◆ EXERCISE BRIEF
Wherever the string "charge" shows up in the material below, copy that line.

◆ RECORDS TO PROCESS
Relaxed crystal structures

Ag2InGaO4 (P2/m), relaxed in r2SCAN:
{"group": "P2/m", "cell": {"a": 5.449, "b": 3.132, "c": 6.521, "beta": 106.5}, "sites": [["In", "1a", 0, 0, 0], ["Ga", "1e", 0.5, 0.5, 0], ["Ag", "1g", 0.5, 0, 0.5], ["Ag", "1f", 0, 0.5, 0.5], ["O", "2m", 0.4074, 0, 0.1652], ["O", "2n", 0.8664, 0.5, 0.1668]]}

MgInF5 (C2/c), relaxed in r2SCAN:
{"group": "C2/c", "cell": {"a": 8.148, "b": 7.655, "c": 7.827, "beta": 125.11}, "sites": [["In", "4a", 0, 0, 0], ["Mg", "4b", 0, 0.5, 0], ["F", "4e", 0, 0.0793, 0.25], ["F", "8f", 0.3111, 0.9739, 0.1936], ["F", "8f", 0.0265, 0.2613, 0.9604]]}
* * *
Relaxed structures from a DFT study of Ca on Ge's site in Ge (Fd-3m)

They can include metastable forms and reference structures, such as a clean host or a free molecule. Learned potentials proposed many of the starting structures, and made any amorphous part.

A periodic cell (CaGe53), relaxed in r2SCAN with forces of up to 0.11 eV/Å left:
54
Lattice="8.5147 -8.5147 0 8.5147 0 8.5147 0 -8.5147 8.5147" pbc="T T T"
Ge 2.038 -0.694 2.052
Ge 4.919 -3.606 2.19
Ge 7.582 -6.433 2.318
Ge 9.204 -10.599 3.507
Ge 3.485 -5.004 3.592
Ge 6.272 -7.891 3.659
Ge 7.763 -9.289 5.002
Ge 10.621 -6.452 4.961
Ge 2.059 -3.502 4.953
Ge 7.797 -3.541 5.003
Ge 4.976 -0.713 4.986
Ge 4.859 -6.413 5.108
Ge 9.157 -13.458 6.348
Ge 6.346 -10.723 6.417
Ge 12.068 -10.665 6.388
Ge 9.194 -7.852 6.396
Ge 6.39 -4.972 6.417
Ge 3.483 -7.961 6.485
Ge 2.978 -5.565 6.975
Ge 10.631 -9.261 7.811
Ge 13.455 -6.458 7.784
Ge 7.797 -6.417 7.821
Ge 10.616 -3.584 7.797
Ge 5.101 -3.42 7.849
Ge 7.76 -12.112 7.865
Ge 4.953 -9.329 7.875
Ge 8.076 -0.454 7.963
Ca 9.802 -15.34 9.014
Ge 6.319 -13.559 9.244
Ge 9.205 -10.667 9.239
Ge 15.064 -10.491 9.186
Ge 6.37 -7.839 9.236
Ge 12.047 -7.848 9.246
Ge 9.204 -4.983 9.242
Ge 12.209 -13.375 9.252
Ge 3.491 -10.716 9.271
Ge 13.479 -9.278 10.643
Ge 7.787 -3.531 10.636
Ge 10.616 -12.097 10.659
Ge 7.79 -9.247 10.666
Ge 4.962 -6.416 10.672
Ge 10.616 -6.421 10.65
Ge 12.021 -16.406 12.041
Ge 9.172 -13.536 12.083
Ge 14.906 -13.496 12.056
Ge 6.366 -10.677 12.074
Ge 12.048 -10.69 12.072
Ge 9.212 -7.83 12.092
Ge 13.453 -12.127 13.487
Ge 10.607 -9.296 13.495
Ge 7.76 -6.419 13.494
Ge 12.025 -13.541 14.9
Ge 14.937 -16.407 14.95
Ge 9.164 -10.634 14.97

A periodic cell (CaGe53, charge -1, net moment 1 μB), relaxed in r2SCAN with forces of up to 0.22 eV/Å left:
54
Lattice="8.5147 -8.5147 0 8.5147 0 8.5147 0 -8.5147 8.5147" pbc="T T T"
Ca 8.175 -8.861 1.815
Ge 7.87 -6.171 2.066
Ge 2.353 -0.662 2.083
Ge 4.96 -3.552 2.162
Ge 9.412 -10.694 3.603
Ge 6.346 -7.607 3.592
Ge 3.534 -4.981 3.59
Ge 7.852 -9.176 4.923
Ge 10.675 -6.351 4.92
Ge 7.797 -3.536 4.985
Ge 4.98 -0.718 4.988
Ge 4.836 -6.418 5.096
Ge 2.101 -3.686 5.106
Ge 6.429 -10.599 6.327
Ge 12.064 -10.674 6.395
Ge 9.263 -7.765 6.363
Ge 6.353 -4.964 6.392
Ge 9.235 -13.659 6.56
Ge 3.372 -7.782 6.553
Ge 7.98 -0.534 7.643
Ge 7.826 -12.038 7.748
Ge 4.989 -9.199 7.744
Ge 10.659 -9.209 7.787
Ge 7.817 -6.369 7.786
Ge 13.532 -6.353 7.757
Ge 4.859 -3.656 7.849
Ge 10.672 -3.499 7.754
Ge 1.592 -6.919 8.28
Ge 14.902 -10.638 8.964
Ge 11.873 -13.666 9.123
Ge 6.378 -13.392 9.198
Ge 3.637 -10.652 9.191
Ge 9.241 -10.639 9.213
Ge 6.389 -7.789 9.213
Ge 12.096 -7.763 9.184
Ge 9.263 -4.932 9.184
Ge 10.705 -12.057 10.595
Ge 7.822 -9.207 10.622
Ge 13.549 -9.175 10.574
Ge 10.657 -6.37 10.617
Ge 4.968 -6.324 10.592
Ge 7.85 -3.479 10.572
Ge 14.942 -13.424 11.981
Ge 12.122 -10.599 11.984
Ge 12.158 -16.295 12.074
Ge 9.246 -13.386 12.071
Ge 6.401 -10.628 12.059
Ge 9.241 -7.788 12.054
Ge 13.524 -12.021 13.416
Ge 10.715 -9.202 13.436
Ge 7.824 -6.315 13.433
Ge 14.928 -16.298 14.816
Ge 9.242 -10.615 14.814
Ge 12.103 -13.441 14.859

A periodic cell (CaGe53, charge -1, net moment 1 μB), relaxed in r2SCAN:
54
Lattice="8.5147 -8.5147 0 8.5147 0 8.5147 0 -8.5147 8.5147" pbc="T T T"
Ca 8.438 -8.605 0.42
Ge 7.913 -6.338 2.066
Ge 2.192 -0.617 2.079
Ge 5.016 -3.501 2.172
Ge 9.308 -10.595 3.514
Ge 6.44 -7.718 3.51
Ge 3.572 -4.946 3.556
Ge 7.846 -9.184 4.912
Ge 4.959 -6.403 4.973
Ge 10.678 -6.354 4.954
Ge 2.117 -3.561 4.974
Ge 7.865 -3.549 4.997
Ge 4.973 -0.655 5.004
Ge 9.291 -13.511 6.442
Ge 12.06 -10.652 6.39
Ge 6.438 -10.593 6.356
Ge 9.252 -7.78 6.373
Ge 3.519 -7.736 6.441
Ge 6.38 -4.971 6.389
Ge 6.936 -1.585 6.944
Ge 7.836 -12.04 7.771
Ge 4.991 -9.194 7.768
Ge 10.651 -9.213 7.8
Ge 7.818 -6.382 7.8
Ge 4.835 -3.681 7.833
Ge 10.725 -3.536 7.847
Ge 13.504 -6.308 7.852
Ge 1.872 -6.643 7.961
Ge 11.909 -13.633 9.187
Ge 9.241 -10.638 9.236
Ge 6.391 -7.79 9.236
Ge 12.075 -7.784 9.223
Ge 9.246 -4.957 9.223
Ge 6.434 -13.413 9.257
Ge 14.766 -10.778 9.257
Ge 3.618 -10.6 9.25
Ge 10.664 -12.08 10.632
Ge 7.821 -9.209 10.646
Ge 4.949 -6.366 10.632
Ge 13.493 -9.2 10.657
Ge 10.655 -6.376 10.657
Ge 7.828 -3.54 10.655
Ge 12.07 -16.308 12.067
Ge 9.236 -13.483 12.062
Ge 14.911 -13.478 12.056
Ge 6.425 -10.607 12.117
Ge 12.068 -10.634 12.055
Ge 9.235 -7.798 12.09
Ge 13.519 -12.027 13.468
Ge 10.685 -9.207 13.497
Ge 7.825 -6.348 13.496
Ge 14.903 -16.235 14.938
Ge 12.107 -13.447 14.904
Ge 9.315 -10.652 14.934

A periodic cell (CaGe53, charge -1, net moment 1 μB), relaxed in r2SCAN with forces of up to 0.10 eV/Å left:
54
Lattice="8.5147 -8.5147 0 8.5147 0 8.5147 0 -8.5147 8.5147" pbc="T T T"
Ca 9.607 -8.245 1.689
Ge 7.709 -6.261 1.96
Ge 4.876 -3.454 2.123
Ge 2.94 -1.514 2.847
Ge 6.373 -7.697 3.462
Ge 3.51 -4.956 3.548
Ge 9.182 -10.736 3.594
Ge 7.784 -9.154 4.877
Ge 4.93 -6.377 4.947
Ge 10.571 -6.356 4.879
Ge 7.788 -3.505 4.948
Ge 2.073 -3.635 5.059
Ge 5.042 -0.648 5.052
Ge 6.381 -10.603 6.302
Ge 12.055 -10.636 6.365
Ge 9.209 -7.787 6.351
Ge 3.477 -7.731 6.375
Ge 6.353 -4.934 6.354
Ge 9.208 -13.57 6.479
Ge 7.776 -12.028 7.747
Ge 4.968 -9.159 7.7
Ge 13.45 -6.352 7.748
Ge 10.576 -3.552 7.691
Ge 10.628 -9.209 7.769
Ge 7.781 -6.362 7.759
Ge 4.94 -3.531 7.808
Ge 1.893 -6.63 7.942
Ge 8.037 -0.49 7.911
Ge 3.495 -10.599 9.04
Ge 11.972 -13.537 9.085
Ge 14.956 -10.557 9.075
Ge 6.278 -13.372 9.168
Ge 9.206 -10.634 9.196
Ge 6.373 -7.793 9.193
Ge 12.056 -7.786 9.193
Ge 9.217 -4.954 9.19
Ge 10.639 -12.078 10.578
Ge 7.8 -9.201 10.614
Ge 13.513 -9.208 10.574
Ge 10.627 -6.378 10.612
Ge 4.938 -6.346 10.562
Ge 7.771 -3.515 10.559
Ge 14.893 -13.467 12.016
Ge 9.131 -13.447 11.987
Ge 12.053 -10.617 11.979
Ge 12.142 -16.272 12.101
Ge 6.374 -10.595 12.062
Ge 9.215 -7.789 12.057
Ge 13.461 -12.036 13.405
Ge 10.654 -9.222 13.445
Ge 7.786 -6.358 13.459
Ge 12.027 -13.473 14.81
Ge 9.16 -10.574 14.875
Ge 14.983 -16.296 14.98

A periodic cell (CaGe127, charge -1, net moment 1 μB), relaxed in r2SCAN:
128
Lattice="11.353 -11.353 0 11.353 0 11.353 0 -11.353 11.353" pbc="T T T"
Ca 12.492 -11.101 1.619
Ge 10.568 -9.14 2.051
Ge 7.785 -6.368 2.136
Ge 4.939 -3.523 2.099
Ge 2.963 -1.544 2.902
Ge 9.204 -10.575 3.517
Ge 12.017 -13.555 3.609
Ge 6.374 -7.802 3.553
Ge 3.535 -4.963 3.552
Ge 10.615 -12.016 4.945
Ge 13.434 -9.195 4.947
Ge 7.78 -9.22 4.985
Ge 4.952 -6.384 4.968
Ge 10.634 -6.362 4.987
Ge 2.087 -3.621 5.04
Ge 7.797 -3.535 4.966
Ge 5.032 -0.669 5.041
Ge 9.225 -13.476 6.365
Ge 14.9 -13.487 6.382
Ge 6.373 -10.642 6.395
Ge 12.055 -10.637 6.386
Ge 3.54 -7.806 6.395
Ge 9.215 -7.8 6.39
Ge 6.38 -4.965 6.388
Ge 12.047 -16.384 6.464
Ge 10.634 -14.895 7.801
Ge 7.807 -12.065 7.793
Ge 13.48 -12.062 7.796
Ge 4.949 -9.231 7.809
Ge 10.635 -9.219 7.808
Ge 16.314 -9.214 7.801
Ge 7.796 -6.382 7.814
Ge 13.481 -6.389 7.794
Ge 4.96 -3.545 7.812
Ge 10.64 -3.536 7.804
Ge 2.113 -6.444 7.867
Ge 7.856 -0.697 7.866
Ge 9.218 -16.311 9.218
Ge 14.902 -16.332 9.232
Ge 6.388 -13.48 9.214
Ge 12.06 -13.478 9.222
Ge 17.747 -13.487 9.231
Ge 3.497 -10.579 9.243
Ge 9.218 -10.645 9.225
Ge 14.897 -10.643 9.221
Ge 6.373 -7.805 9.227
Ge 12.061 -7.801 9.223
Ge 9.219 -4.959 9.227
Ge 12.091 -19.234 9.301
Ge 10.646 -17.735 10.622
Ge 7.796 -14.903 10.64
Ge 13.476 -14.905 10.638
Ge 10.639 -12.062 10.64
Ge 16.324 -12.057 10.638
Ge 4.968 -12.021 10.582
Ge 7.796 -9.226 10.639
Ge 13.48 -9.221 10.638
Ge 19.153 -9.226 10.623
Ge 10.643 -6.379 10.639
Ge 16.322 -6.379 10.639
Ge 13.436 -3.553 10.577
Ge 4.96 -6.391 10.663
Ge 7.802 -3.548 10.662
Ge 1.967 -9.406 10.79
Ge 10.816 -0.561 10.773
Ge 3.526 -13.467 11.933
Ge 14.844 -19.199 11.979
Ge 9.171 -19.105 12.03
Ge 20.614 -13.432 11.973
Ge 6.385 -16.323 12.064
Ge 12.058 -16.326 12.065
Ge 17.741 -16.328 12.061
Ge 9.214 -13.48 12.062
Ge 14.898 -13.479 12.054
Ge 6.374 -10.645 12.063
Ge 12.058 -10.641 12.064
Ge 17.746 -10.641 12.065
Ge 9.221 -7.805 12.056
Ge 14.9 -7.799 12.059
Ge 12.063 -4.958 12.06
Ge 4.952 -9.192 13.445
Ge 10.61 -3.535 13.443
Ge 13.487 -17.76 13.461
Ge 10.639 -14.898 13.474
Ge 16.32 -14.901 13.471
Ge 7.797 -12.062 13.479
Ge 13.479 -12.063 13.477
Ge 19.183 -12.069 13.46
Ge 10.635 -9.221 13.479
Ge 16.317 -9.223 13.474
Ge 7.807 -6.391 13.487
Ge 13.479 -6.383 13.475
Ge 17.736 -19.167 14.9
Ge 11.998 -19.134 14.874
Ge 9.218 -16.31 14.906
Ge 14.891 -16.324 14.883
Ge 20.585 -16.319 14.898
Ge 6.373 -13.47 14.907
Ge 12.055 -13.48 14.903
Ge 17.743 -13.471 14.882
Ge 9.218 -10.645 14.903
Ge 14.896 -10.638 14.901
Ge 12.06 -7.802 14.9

◆ RESPONSE FOR THIS EXERCISE
A periodic cell (CaGe53, charge -1, net moment 1 μB), relaxed in r2SCAN with forces of up to 0.22 eV/Å left:
A periodic cell (CaGe53, charge -1, net moment 1 μB), relaxed in r2SCAN:
A periodic cell (CaGe53, charge -1, net moment 1 μB), relaxed in r2SCAN with forces of up to 0.10 eV/Å left:
A periodic cell (CaGe127, charge -1, net moment 1 μB), relaxed in r2SCAN:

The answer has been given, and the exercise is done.